From Bugzilla Helper: User-Agent: Mozilla/4.76 [en] (X11; U; Linux 2.4.10 i686; Nav) Description of problem: pstree from psmisc-20.1-2 fails to show process tree; pstree from psmisc-19-2 (from earlier RH dist) works just fine. Version-Release number of selected component (if applicable): How reproducible: Always Steps to Reproduce: 1. % pstree It looks like line 525 of pstree.c should read if ( sscanf(readbuf, "%*d (%[^)]", comm) == 1) instead of if ( sscanf(readbuf, "%*d (%15c", comm) == 1) 2. 3. Actual Results: % Expected Results: init-+-afpd |-atalkd |-atd |-crond ... % Additional info: It looks like line 525 of pstree.c should read if ( sscanf(readbuf, "%*d (%[^)]", comm) == 1) instead of if ( sscanf(readbuf, "%*d (%15c", comm) == 1)
Works here without any problems. Can you reproduce this on any other machine? By any chance, are you using a nonstandard kernel that modifies the layout of /proc files?
Since your patch can't hurt (even though the original version works on standard setups), I've added it to 20.2-1.
At first I suspected kernel version problems, so I rebooted with the kernel distributed in RH72. The problem persisted. Your note caused me to check further. I installed RH72 on a system this past Saturday and it doesn't exhibit the probem. The problem appears on a system which was upgraded from RH71 to RH72. This morning I decided to check library issues. The "installed" system shows: $ ldd /usr/bin/pstree libncurses.so.5 => /usr/lib/libncurses.so.5 (0x40020000) libc.so.6 => /lib/libc.so.6 (0x40061000) /lib/ld-linux.so.2 => /lib/ld-linux.so.2 (0x40000000) The "upgraded" system shows: $ ldd /usr/bin/pstree /lib/libsafe.so.1.3 => /lib/libsafe.so.1.3 (0x40017000) libncurses.so.5 => /usr/lib/libncurses.so.5 (0x40037000) libc.so.6 => /lib/libc.so.6 (0x40078000) libdl.so.2 => /lib/libdl.so.2 (0x401ad000) /lib/ld-linux.so.2 => /lib/ld-linux.so.2 (0x40000000 It appears that libsafe <http://www.bell-labs.com/org/11356/libsafe.html> doesn't properly determine that "comm" is big enough, and thus it suspects possible buffer overflow. My patch just better hides what's happening.
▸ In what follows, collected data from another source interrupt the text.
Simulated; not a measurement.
{"material": "Au₁₀In₃ with Al on 2 of 6 In sites", "family": "alloyed compounds of solder joints and wire bonds", "design": {"compound": "Au10In3", "pad_additive": "none", "pad_percent": 20, "solder_additive": "Al", "solder_percent": 30}, "formula": "Au10In2Al", "started_from": "a measured structure of the plain compound (Zeitschrift für Metallkunde 73, 463, 1982; Crystallography Open Database 1510356)", "space_group_of_that_start": "P6_3/m", "method": "r²SCAN, at 0 K, with the cell and atoms relaxed and without spin–orbit coupling", "check_against_measurements": {"summary": "For plain compounds the change of volume passed its check against diffraction, where differences between two missed by 1.6 percentage points (root mean square, 106 crystals), or 2.1 for those of Fe and Co (19). So did an additive's effect on it in alloys without Fe or Co, missing by 0.8 in 10 series. The heat was compared with calorimetry on 52 crystals, and on 11 additions, whose effects it missed by 3.7 kJ for each mole of atoms, against a bar of 2.5, and the energy above rivals is unchecked.", "properties": {"change of volume": {"bar": "missed, with an error in an additive's effect of 1.01 percentage points in alloys with Fe or Co, the only ones that missed, against a bar of 1 and 1.7 for predicting no change", "least_change_taken_as_resolved": "2.2 percentage points"}, "heat of reaction": {"bar": "missed, with an error in a change of 11 kJ for each mole of atoms, against a bar of 8 and 27 for predicting no change", "least_change_taken_as_resolved": "11.1 kJ/mol of atoms"}}}, "warnings": "The compound is in the lowest of the ordered structures that were tried, which isn't always the one that is known, and it may form only when hot or under pressure. Most measured compounds of Cu, Ni, Fe and Co give out more heat than is calculated, so a positive heat needn't mean that one doesn't form. The rivals are the elements and a list of binary compounds, calculated in the same way, with no solid solutions or ternary compounds. Phonons aren't tested.", "volume_change_on_forming_from_the_solid_elements_percent": -5.17, "heat_of_formation_kJ_per_mole_of_atoms": -14.52, "energy_above_its_rivals_kJ_per_mole_of_atoms": 1.81, "rivals_lowest_mixture_by_shares_of_the_atoms": {"Au10In3": 0.444, "Au4Al": 0.385, "Au7In3": 0.171}, "largest_move_of_an_atom_on_relaxing_angstrom": 0.13, "largest_strain_of_the_cells_shape_percent": 0.4, "passes_the_test_of_stability": true, "test_of_stability": "On relaxing, no atom moves by over 0.6 Å and the cell's shape strains by at most 12%. The crystal also lies at most 5 kJ for each mole of atoms above its rivals, or, if the compound without additives already lies above its own rivals, at most 5 kJ more than that.", "volume_cubic_angstrom_per_atom": 17.786, "density_g_per_cm3": 15.988, "structure_before_relaxing": {"cell_angstrom": [[10.609, 0.0, 0.0], [0.0, 4.8178, 0.0], [-5.3045, 0.0, 9.1876]], "symbols": ["Au", "Au", "Au", "Au", "Au", "Au", "Au", "Au", "Au", "Au", "Au", "Au", "Au", "Au", "Au", "Au", "Au", "Au", "Au", "Au", "Al", "In", "Al", "In", "In", "In"], "fractional_positions": [[0.66667, 0.5, 0.33333], [0.33333, 0.0, 0.66667], [0.5893, 0.5, 0.0236], [0.4107, 0.0, 0.9764], [0.5657, 0.0, 0.5893], [0.4343, 0.5, 0.4107], [0.9764, 0.5, 0.5657], [0.0236, 0.0, 0.4343], [0.1269, 0.5, 0.1774], [0.8731, 0.0, 0.8226], [0.9495, 0.0, 0.1269], [0.0505, 0.5, 0.8731], [0.8226, 0.5, 0.9495], [0.1774, 0.0, 0.0505], [0.207, 0.5, 0.4862], [0.793, 0.0, 0.5138], [0.7208, 0.0, 0.207], [0.2792, 0.5, 0.793], [0.5138, 0.5, 0.7208], [0.4862, 0.0, 0.2792], [0.364, 0.5, 0.105], [0.636, 0.0, 0.895], [0.259, 0.0, 0.364], [0.741, 0.5, 0.636], [0.895, 0.5, 0.259], [0.105, 0.0, 0.741]]}, "structure_after_relaxing": {"cell_angstrom": [[10.5707, 0.0, 0.0251], [0.0, 4.7774, 0.0], [-5.2636, 0.0, 9.1448]], "symbols": ["Au", "Au", "Au", "Au", "Au", "Au", "Au", "Au", "Au", "Au", "Au", "Au", "Au", "Au", "Au", "Au", "Au", "Au", "Au", "Au", "Al", "In", "Al", "In", "In", "In"], "fractional_positions": [[0.65553, 0.5, 0.32747], [0.33316, 0.0, 0.66264], [0.57942, 0.5, 0.02654], [0.40586, 0.0, 0.97962], [0.55256, 0.0, 0.57792], [0.42832, 0.5, 0.40109], [0.97543, 0.5, 0.56291], [0.03338, 0.0, 0.43273], [0.13731, 0.5, 0.18098], [0.87144, 0.0, 0.8213], [0.96185, 0.0, 0.13356], [0.06021, 0.5, 0.88034], [0.8248, 0.5, 0.9538], [0.18407, 0.0, 0.05675], [0.21166, 0.5, 0.48024], [0.78989, 0.0, 0.51238], [0.72538, 0.0, 0.20944], [0.27882, 0.5, 0.79669], [0.51779, 0.5, 0.72607], [0.47514, 0.0, 0.2739], [0.36477, 0.5, 0.10427], [0.63814, 0.0, 0.89875], [0.26018, 0.0, 0.36757], [0.7401, 0.5, 0.63766], [0.89378, 0.5, 0.25757], [0.101, 0.0, 0.73779]]}, "additives_sites": "One ordered arrangement, the lowest that the learned potential PET-MAD found on relaxing candidates. It also gave the starting volume.", "unused_percentage": "Where the design's additive is \"none\", nothing is added, and the percentage beside it has no effect.", "run_times": ["search of arrangements with the learned potential PET-MAD (26 atoms): 21 s on 16 vCPUs (Intel Xeon).", "r²SCAN relaxation of the cell, 2 runs (26 atoms): 197 to 565 s each on 16 vCPUs (AMD EPYC).", "r²SCAN bands in the DFT code (26 atoms): 98 s on 16 vCPUs (AMD EPYC)."]}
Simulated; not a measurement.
{"formula": "(NH4)2Nd2(CO3)(C2O4)3·2H2O", "space_group": "P-1", "property": "Bader charges", "method": {"name": "r²SCAN+rVV10, with Bader's analysis of the density", "program": "our DFT code", "known_error": "In our tests on ten compounds of lanthanides with 4f in the core, our DFT code's charge on the lanthanide was 0.03 to 0.08 e higher than VASP's, and no other element's differed by more."}, "notes": ["Sites are numbered by element in the order of the structure's list, and are given only where an element's atoms differ by 0.05 e or more.", "A Bader charge is not an oxidation state: in a salt it's usually smaller, and in an alloy it also counts how the atoms share the space.", "Our own script averages the atoms' charges, and gives any maximum of the density on a bond between two like atoms of a non-metal or metalloid to those atoms.", "The remaining notes are on the crystal's structure and ground state.", "Nd is calculated as trivalent, with its 4f electrons held in the core, so their moment and levels are left out. Its PAW file is pslibrary's, regenerated with an added f projector that was set by agreement with VASP.", "The gap in r²SCAN+rVV10 is usually too narrow, but the 4f levels that are left out, above all Pr's and Tb's, can really lie inside a wide gap, and make the real one narrower still."], "values": {"mean_charges_e": {"N": -1.18, "H": 0.55, "Nd": 2.33, "C": 1.83, "O": -1.28}, "charges_of_unlike_sites_e": {"H1": 0.63, "H2": 0.66, "H3": 0.51, "H4": 0.49, "H5": 0.51, "H6": 0.51, "H7": 0.52, "H8": 0.52, "H9": 0.51, "H10": 0.62, "H11": 0.49, "H12": 0.64, "C1": 1.76, "C2": 1.73, "C3": 1.76, "C4": 1.77, "C5": 2.34, "C6": 1.73, "C7": 1.75, "O1": -1.27, "O2": -1.27, "O3": -1.28, "O4": -1.28, "O5": -1.28, "O6": -1.29, "O7": -1.27, "O8": -1.28, "O9": -1.28, "O10": -1.26, "O11": -1.26, "O12": -1.32, "O13": -1.28, "O14": -1.26, "O15": -1.28, "O16": -1.3, "O17": -1.28}, "mean_basin_volumes_Å3": {"N": 15.0, "H": 2.3, "Nd": 15.6, "C": 4.7, "O": 15.8}}, "structure": {"cell": {"a": 8.571, "b": 9.467, "c": 10.318, "alpha": 73.3, "beta": 87.61, "gamma": 80.06}, "sites": [["N", "2i", 0.1827, 0.3438, 0.3595], ["N", "2i", 0.2822, 0.7968, 0.8515], ["H", "2i", 0.1688, 0.6461, 0.1597], ["H", "2i", 0.1449, 0.6705, 0.3036], ["H", "2i", 0.1451, 0.2619, 0.327], ["H", "2i", 0.1443, 0.3353, 0.4563], ["H", "2i", 0.1362, 0.4496, 0.3006], ["H", "2i", 0.1978, 0.7883, 0.7877], ["H", "2i", 0.2453, 0.886, 0.891], ["H", "2i", 0.3049, 0.6992, 0.9305], ["H", "2i", 0.3048, 0.3296, 0.3582], ["H", "2i", 0.3576, 0.4441, 0.0603], ["H", "2i", 0.3853, 0.813, 0.799], ["H", "2i", 0.4338, 0.5369, 0.1355], ["Nd", "2i", 0.1952, 0.3086, 0.8177], ["Nd", "2i", 0.354, 0.9, 0.41], ["C", "2i", 0.0127, 0.9365, 0.5669], ["C", "2i", 0.0174, 0.5731, 0.9479], ["C", "2i", 0.2664, 0.5703, 0.5431], ["C", "2i", 0.2871, 0.0218, 0.0825], ["C", "2i", 0.3052, 0.1356, 0.6342], ["C", "2i", 0.3585, 0.1494, 0.1131], ["C", "2i", 0.3934, 0.5747, 0.6442], ["O", "2i", 0.0326, 0.3062, 0.0257], ["O", "2i", 0.0897, 0.6517, 0.2294], ["O", "2i", 0.0942, 0.5586, 0.8447], ["O", "2i", 0.101, 0.0732, 0.3518], ["O", "2i", 0.1432, 0.8504, 0.5844], ["O", "2i", 0.1581, 0.1597, 0.6555], ["O", "2i", 0.1726, 0.4801, 0.583], ["O", "2i", 0.2427, 0.0454, 0.9618], ["O", "2i", 0.2697, 0.6598, 0.426], ["O", "2i", 0.2827, 0.9067, 0.1776], ["O", "2i", 0.3407, 0.5398, 0.0815], ["O", "2i", 0.3694, 0.0647, 0.5503], ["O", "2i", 0.3694, 0.264, 0.0164], ["O", "2i", 0.4047, 0.4756, 0.7557], ["O", "2i", 0.4045, 0.1287, 0.2319], ["O", "2i", 0.4017, 0.187, 0.6964], ["O", "2i", 0.4738, 0.6782, 0.6058]], "relaxed_in": "r²SCAN+rVV10", "starting_structure": "a measured one from the Crystallography Open Database"}, "ground_state": {"method": "r²SCAN+rVV10", "program": "our DFT code", "energy_above_hull_meV_per_atom": 29, "magnetic_order_without_4f_moments": "none"}, "run_times": {"this_property": ["Our DFT code, r²SCAN+rVV10 single point with Bader charges (80 atoms, 60 k-points): 93 s on 16 vCPUs (AMD EPYC)."]}}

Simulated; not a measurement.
{"formula": "BOS", "space_group": "P1", "property": "electric field gradients and quadrupole couplings", "method": {"name": "r²SCAN+rVV10", "program": "dft", "known_error": "In our tests on 74 crystals, 83 quadrupole couplings of various elements lay typically 10% from the measured ones, and within 25% four times in five, though small ones can be far off."}, "notes": ["The gradients are for atoms at rest. Vzz is the tensor's principal value of largest size. A coupling is the size of eQVzz/h, for the isotope's tabulated quadrupole moment Q (Stone, IAEA, INDC(NDS)-0833, 2021). A site's number counts its element's sites in the structure's order.", "The remaining notes are on the crystal's structure and ground state.", "The gap in r²SCAN+rVV10 is typically 20 to 30% too narrow, by our tests."], "values": {"sites": {"B1": {"Vzz_1e21_V_per_m2": 2.37, "asymmetry": 0.27, "Vzz_axis": "at 89° to its shortest bond (to O)", "isotope": "11B", "quadrupole_coupling_size_MHz": 2.32, "highest_NQR_line_MHz": 1.18}, "B2": {"Vzz_1e21_V_per_m2": 2.36, "asymmetry": 0.28, "Vzz_axis": "at 90° to its shortest bond (to O)", "isotope": "11B", "quadrupole_coupling_size_MHz": 2.31, "highest_NQR_line_MHz": 1.17}, "O1": {"Vzz_1e21_V_per_m2": 8.04, "asymmetry": 0.56, "isotope": "17O", "quadrupole_coupling_size_MHz": 4.98, "highest_NQR_line_MHz": 1.42}, "O2": {"Vzz_1e21_V_per_m2": 8.93, "asymmetry": 0.36, "isotope": "17O", "quadrupole_coupling_size_MHz": 5.53, "highest_NQR_line_MHz": 1.62}, "S1": {"Vzz_1e21_V_per_m2": 23.6, "asymmetry": 0.57, "isotope": "33S", "quadrupole_coupling_size_MHz": 39.6, "highest_NQR_line_MHz": 20.9}, "S2": {"Vzz_1e21_V_per_m2": 24.0, "asymmetry": 0.58, "isotope": "33S", "quadrupole_coupling_size_MHz": 40.2, "highest_NQR_line_MHz": 21.2}}}, "structure": {"cell": {"a": 4.813, "b": 4.679, "c": 4.582, "alpha": 97.97, "beta": 90.91, "gamma": 119.95}, "sites": [["B", "1a", 0, 0, 0], ["B", "1a", 0.4852, 0.9869, 0.0097], ["O", "1a", 0.3046, 0.1169, 0.1315], ["O", "1a", 0.7969, 0.1023, 0.1164], ["S", "1a", 0.2837, 0.6458, 0.6926], ["S", "1a", 0.8724, 0.684, 0.6637]], "relaxed_in": "r²SCAN+rVV10", "starting_structure": "a calculated one from the Alexandria database"}, "ground_state": {"method": "r²SCAN+rVV10", "program": "dft", "energy_above_hull_meV_per_atom": 87, "magnetic_order": "none"}, "notes_on_the_results": {"notes": ["By Löwdin's projections, B1's p orbital along the axis of Vzz holds 0.54 electrons, and the two across it 0.66 each on average; B2's p orbital along the axis of Vzz holds 0.54 electrons, and the two across it 0.66 each on average. These counts move charge from anions to cations, so they compare only between sites with like neighbours, and to about 0.03 electron. In our tests an imbalance of under 0.2 electron followed the gradient poorly."]}, "run_times": {"this_property": ["r²SCAN+rVV10 single point with electric field gradients (6 atoms, 448 k-points): 8 s on 16 vCPUs (AMD EPYC).", "r²SCAN+rVV10 single point (6 atoms, 448 k-points): 10 s on 16 vCPUs (AMD EPYC).", "Together these used 4.8 vCPU-minutes."]}}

Further examination shows that the problem is not that "comm" is too small, but rather the source string is too short for "%15c". Without going into libsafe code, I suspect that it not only protects from "stack smashing", but also from potential "stack sniffing". A naive implementation of the original "%15c" would allow the code to read beyond the end of the source string. The proposed format '%[^)]' will never read beyond the end of the source string, which keeps libsafe happy. (It appears that glibc doesn't "sniff" in this way, so the authors of libsafe may be overly cautious.)